Today, I found a novelette I completely forgot existed. It's probably a full 200 novel pages long by estimate, and took maybe three months of my life to write. And I forgot it existed.


How it happened: today I was listening half-attentively to Power Rangers on TV, thinking about MacGuffins (this triggered by Power Rangers, no less), and about how stories about those are so common. Then because I've been thinking about the Hunger Games so much, I wondered what would happen if the plot had gone a different way--if the game had been about finding a small object in a vast place and fighting for it, instead.

At that point, a bell rang, like I'd heard that plot somewhere before.

Then I realised that I'd written that plot before. And four months before Hunger Games was published--so I probably didn't get the idea from there, or from any ambient discussions regarding that.
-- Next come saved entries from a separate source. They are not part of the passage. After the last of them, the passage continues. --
DFT results

Formula  Symmetry  Case  Theory  Remark  Result  expt.
Al3InSb4  P-43m  -  SCAN+rVV10  -  enthalpy of formation -0.17 eV/atom  -
Ca4H6BrCl  C2/m  under biaxial strain of +1.5% in the (010) plane  LDA  -  relative permittivity εr (electronic contribution, averaged over directions) 5.109; zero-frequency electronic refractive index (directional average) 2.260  -
NaLiS  P4/nmm  -  PBEsol  -  calculated density 1.991 g cm⁻³; ⟨dNN⟩ 2.563 Å; a-axis length 3.993 Å; cell parameter along the c axis 6.486 Å; average Na-site bond length (14 nearest neighbors) 3.150 Å  a = 4.026, c = 6.495 Å (anti-PbFCl)
LaNbSe4  C2/c  -  PBEsol  without LO-TO splitting  highest-frequency Γ mode without LO–TO splitting 269 cm^-1  -
IrSn2  Fm-3m  -  optB86b-vdW  -  enthalpy of formation -0.28 eV/atom  -
La2CuZnSi2  P-6m2  -  PET-OMAD-S (machine-learned potential)  -  cell volume per atom 21.1 A^3/atom  -
Zn4S2SeTe  Cm  -  PET-OMAD-S (machine-learned potential)  without LO-TO splitting  highest-frequency Γ mode without LO–TO splitting 294 cm^-1  -
Ti3B2  P4/mbm  -  HSE06  -  cell volume per atom 11.6 A^3/atom  -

First-principles data

Mn₃S₂Te (space group P3m1, no. 156)
functional: r²SCAN
remark: not the ground state
theoretical band gap: 0.00 eV

Cr-Re compound CrRe (space group Pm3̄m, no. 221), at 16 GPa
functional: PBEsol
theoretical band gap: 0.00 eV

Al-W-Co compound AlWCo₆ (space group P6̄m2, no. 187)
functional: r²SCAN
theoretical band gap: 0.00 eV

Ce₂SnPbO₆ (cerium tin lead oxide) (space group R3, no. 146)
functional: r²SCAN
remark: doubtful: this method may have relaxed the cell to another structure than the given one
theoretical band gap: 1.56 eV

lithium scandium tetrafluoride (space group R3̄m, no. 166), +4.5% shear strain between [0001] and [1-100]
functional: GW (G0W0 from PBE)
theoretical band gap: 10.24 eV

Ca₂Sc₂CAs₂ (space group P6̄m2, no. 187), +3.6% uniaxial strain along [0001]
functional: HSE06
theoretical band gap: 0.00 eV

Y₂ScInN₄ (yttrium scandium indium nitride) (space group P2/m, no. 10)
functional: r2SCAN0
theoretical band gap: 2.86 eV

B₂NP (space group P6̄m2, no. 187), at 3 GPa
functional: r2SCAN+rVV10
theoretical band gap: 0.54 eV

HfZrSnS₆ (hafnium zirconium tin sulfide), freestanding sheet, +1.2% biaxial strain in its plane
functional: HSE06
theoretical band gap: 1.57 eV

Ir₅B₄ (iridium boride) (space group P6₃/mmc, no. 194)
functional: RPBE
theoretical band gap: 0.00 eV

TiPt₃SSe₇ (space group P3m1, no. 156), +1.2% biaxial strain in the (11-20) plane
functional: PBE+D3(BJ)
theoretical band gap: 0.00 eV

ZrSiC₂ (space group P6₃mc, no. 186)
functional: HSE06
theoretical band gap: 1.27 eV

WMoS₂Se₂ (space group Pm, no. 6), -1.5% biaxial strain in the (001) plane
functional: HSE06@PBE
theoretical band gap: 1.24 eV
lab value: WMoS2Se2 (alloy, P63/mmc): optical gap 1.74 eV (nanostructure, UV-Vis absorbance)

barium indate (space group I4/mmm, no. 139)
functional: r²SCAN
theoretical band gap: 0.00 eV
lab value: Ba2In2O5 (Ima2): optical gap 2.94 eV (at an unstated temperature, by diffuse reflectance spectroscopy, on a polycrystal)

ordered MgS₀.₅Se₀.₅ (space group R3m, no. 160)
functional: HSE03
theoretical band gap: 3.57 eV

LuF3 (space group P-3c1), +3.6% uniaxial strain along [0001]
functional: HSE06@PBE
theoretical band gap: 10.63 eV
| Formula | Space group | Case | Functional | Remark | Result |
|---|---|---|---|---|---|
| Bi3NbO7 | No. 20 | point defect V_{Nb}×, 44-atom cell | DFT (r2SCAN) | - | total spin moment per cell 1 Bohr magnetons; largest single-site spin moment (m_max) 0.152 Bohr magnetons |
| Zn3Al(11-20) | No. 166 | 5.6 Å film | DFT-PBEsol | - | surface energy γ 0.93 J/m2 |
| Sr3CaCu2Sb2 | No. 115 | - | HSE12s | doubtful: it includes the strain energy of another functional's geometry | mixing energy relative to Sr2CuSb and Ca2CuSb in the Fm-3m structure 7.768 meV per atom |
| TaRh(100) | No. 51 | 20.4 Å film | r2SCAN-L | - | work function 4.37 eV |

When FeCo₃S₄ (No. 121) is calculated with rVV10 (remark: doubtful: the cell and its end members may not have kept one structure), the energy of mixing from FeS and CoS in the P4/nmm structure is -20.29 meV/atom.
When FeCoS2 (P-4m2) is calculated with GAM (remark: doubtful: it includes the strain energy of another functional's geometry), the energy of mixing from FeS and CoS in the P4/nmm structure is -28.35 meV/atom.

In fact, no, I remember where the idea came from. It was from Oban Star-Racers.

The novel is about a girl named Maisha (oh GOODNESS) from a broken family of gardeners. She enters a tournament of six nations, where the prize is anything you want (now why are the bells ringing?), and consists of an elimination round as described above (finding an object) that narrows the competition pool from a thousand to sixty-four. Then they go fighting one-on-one, and more often than not, murder is victory.

I just thought the idea of competition at the heart of a story was nice, no, awesome. Triggered by the wonderful-ness of OSR, no less.

The Prize of the Sword, the title I gave it. I see why I can't remember it. Oh goodness.

I think another part of the reason it slipped from my memory is that I never let anyone read it. Trash stuff.

I think it needs a new title. Badly.